采用分串配置提升雪域垂直双面光伏系统性能

Vertical bifacial photovoltaic (VBPV) systems are promising for deployment in snowy regions, where sunlight reflected from snow-covered ground enhances rear-side irradiance. However, the low solar altitude during winter increases mutual shading between arrays, leading to mismatch losses. This study evaluates the effectiveness of a separated-string configuration—where the upper and lower module strings are electrically independent—in reducing shading losses under varying snow conditions, array spacings, and azimuth angles. Field measurements were conducted on an 80 kWDC (40 kWAC) agrivoltaic VBPV system installed in Hokkaido, Japan. The data were analyzed using simulations that integrate ray tracing and cell-level circuit modeling. Results indicate that increased ground albedo due to snow enhances winter electricity generation per unit solar irradiation by a factor of 1.7. However, for the tested system with a 10 m array spacing, the annual relative improvement achieved by the separated-string configuration was less than 1% due to the low occurrence of partial shading.
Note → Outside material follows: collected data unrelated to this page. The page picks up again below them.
Si 1.115 4.226 15.805
Si 4.18 7.693 15.79

A slab (23 Nb, 1 S and 52 Si atoms), relaxed in rev-vdW-DF2 with the first 24 atoms held:
76
Lattice="9.6135 0 0 0 10.6258 0 0 0 23.9" pbc="T T F"
Si 1.15 6.619 5.537
Si 5.957 6.619 5.537
Si 3.553 10.208 5.5
Si 8.36 10.208 5.5
Si 2.403 2.51 5.987
Si 7.21 2.51 5.987
Si 3.657 5.579 6.362
Si 8.464 5.579 6.362
Nb 1.202 9.098 6.381
Nb 6.008 9.098 6.381
Nb 0 1.47 6.812
Nb 4.807 1.47 6.812
Nb 1.202 4.468 7.243
Nb 6.008 4.468 7.243
Si 3.657 7.987 7.262
Si 8.464 7.987 7.262
Si 2.403 0.43 7.637
Si 7.21 0.43 7.637
Si 3.553 3.358 8.124
Si 8.36 3.358 8.124
Si 1.15 6.947 8.087
Si 5.957 6.947 8.087
Si 0 9.874 8.573
Si 4.807 9.874 8.573
Si 6.054 2.299 8.936
Nb 3.592 5.828 8.971
Nb 8.395 5.838 8.969
Si 1.208 2.259 9.08
Nb 2.383 8.831 9.41
Nb 7.192 8.814 9.41
Nb 3.616 1.176 9.84
Nb 8.395 1.194 9.845
Si 1.248 4.699 9.806
Si 6.049 4.702 9.827
Si 4.791 7.801 10.211
Si 9.61 7.8 10.206
Si 3.541 3.675 10.638
Si 8.295 3.716 10.634
Si 5.944 0.082 10.738
Si 1.18 0.219 10.716
Si 2.379 6.638 11.117
Si 7.187 6.611 11.15
Si 8.462 9.664 11.545
Nb 5.988 2.588 11.57
Si 3.637 9.676 11.568
Nb 0.01 5.604 11.983
Nb 4.802 5.575 11.975
Si 8.317 1.397 12.423
S 1.055 3.116 12.449
Nb 5.98 8.543 12.413
Nb 1.177 8.575 12.402
Si 3.708 1.406 12.484
Si 7.223 4.535 12.841
Si 2.462 4.801 12.859
Si 8.323 7.439 13.276
Si 3.531 7.457 13.288
Si 5.96 0.361 13.364
Si 1.246 0.285 13.462
Si 4.776 3.344 13.804
Nb 8.379 9.904 14.118
Nb 3.603 9.892 14.178
Si 1.142 6.476 14.306
Si 5.985 6.477 14.311
Si 9.546 3.295 14.356
Nb 7.192 2.323 14.522
Nb 2.381 2.322 14.562
Nb 3.61 5.312 15.01
Nb 8.383 5.366 15.015
Si 6.039 8.922 15.049
Si 1.238 8.903 15.051
Si 4.83 1.357 15.333
Si 0.084 1.168 15.408
Si 5.984 4.383 15.703
Si 3.957 7.73 15.694
Si 8.674 7.803 15.691
Si 1.249 4.566 15.878

A slab (23 Nb, 1 S and 52 Si atoms), relaxed in rev-vdW-DF2 with the first 24 atoms held:
76
Lattice="9.6135 0 0 0 10.6258 0 0 0 23.9" pbc="T T F"
Si 1.15 6.619 5.537
Si 5.957 6.619 5.537
Si 3.553 10.208 5.5
Si 8.36 10.208 5.5
Si 2.403 2.51 5.987
Si 7.21 2.51 5.987
Si 3.657 5.579 6.362
Si 8.464 5.579 6.362
Nb 1.202 9.098 6.381
Nb 6.008 9.098 6.381
Nb 0 1.47 6.812
Nb 4.807 1.47 6.812
Nb 1.202 4.468 7.243
Nb 6.008 4.468 7.243
Si 3.657 7.987 7.262
Si 8.464 7.987 7.262
Si 2.403 0.43 7.637
Si 7.21 0.43 7.637
Si 3.553 3.358 8.124
Si 8.36 3.358 8.124
Si 1.15 6.947 8.087
Si 5.957 6.947 8.087
Si 0 9.874 8.573
Si 4.807 9.874 8.573
Si 6.062 2.306 8.923
Si 1.188 2.241 8.987
Nb 3.594 5.836 8.968
Nb 8.412 5.834 8.971
Nb 2.397 8.838 9.42
Nb 7.205 8.815 9.421
Nb 8.398 1.189 9.829
Si 6.081 4.707 9.831
Nb 3.593 1.194 9.892
Si 1.269 4.681 9.851
Si 0.004 7.803 10.211
Si 4.808 7.798 10.214
Si 3.605 3.747 10.633
Si 1.079 0.09 10.707
Si 5.962 0.073 10.738
Si 8.409 3.685 10.695
Si 2.396 6.649 11.136
Si 7.2 6.617 11.144
Nb 6.019 2.589 11.543
Si 3.668 9.626 11.585
Si 8.463 9.677 11.584
S 1.913 1.973 11.877
Nb 0.025 5.645 11.962
Nb 4.815 5.611 11.973
Si 8.365 1.472 12.385
Nb 6.005 8.538 12.413
Nb 1.189 8.578 12.419
Si 4.017 1.29 12.558
Si 2.358 4.606 12.777
Si 7.221 4.573 12.778
Si 3.536 7.441 13.292
Si 8.358 7.451 13.293
Si 6.115 0.3 13.492
Si 0.061 3.494 13.635
Si 1.288 0.132 13.77
Si 4.85 3.385 13.777
Nb 3.677 9.889 14.199
Nb 8.453 9.911 14.152
Si 1.207 6.443 14.3
Si 6.011 6.452 14.301
Nb 2.441 2.36 14.353
Nb 7.252 2.394 14.473
Nb 3.619 5.289 14.956
Nb 8.427 5.299 14.954
Si 6.086 8.839 15.069
Si 0.049 1.552 15.193
Si 1.271 8.765 15.161
Si 4.871 1.418 15.324
Si 1.19 4.348 15.681
Si 6.01 4.387 15.711
Si 3.896 7.698 15.704
Si 8.644 7.725 15.716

Under simulated conditions with narrower 4 m array spacing and array azimuth angles of 150° and 180°, the relative improvement in winter exceeded 2.5%, reaching 3.7% and 9.2%, respectively. These findings suggest that the separated-string configuration is an effective design strategy primarily for VBPV systems with narrow array spacing in snowy, high-latitude regions characterized by high surface albedo.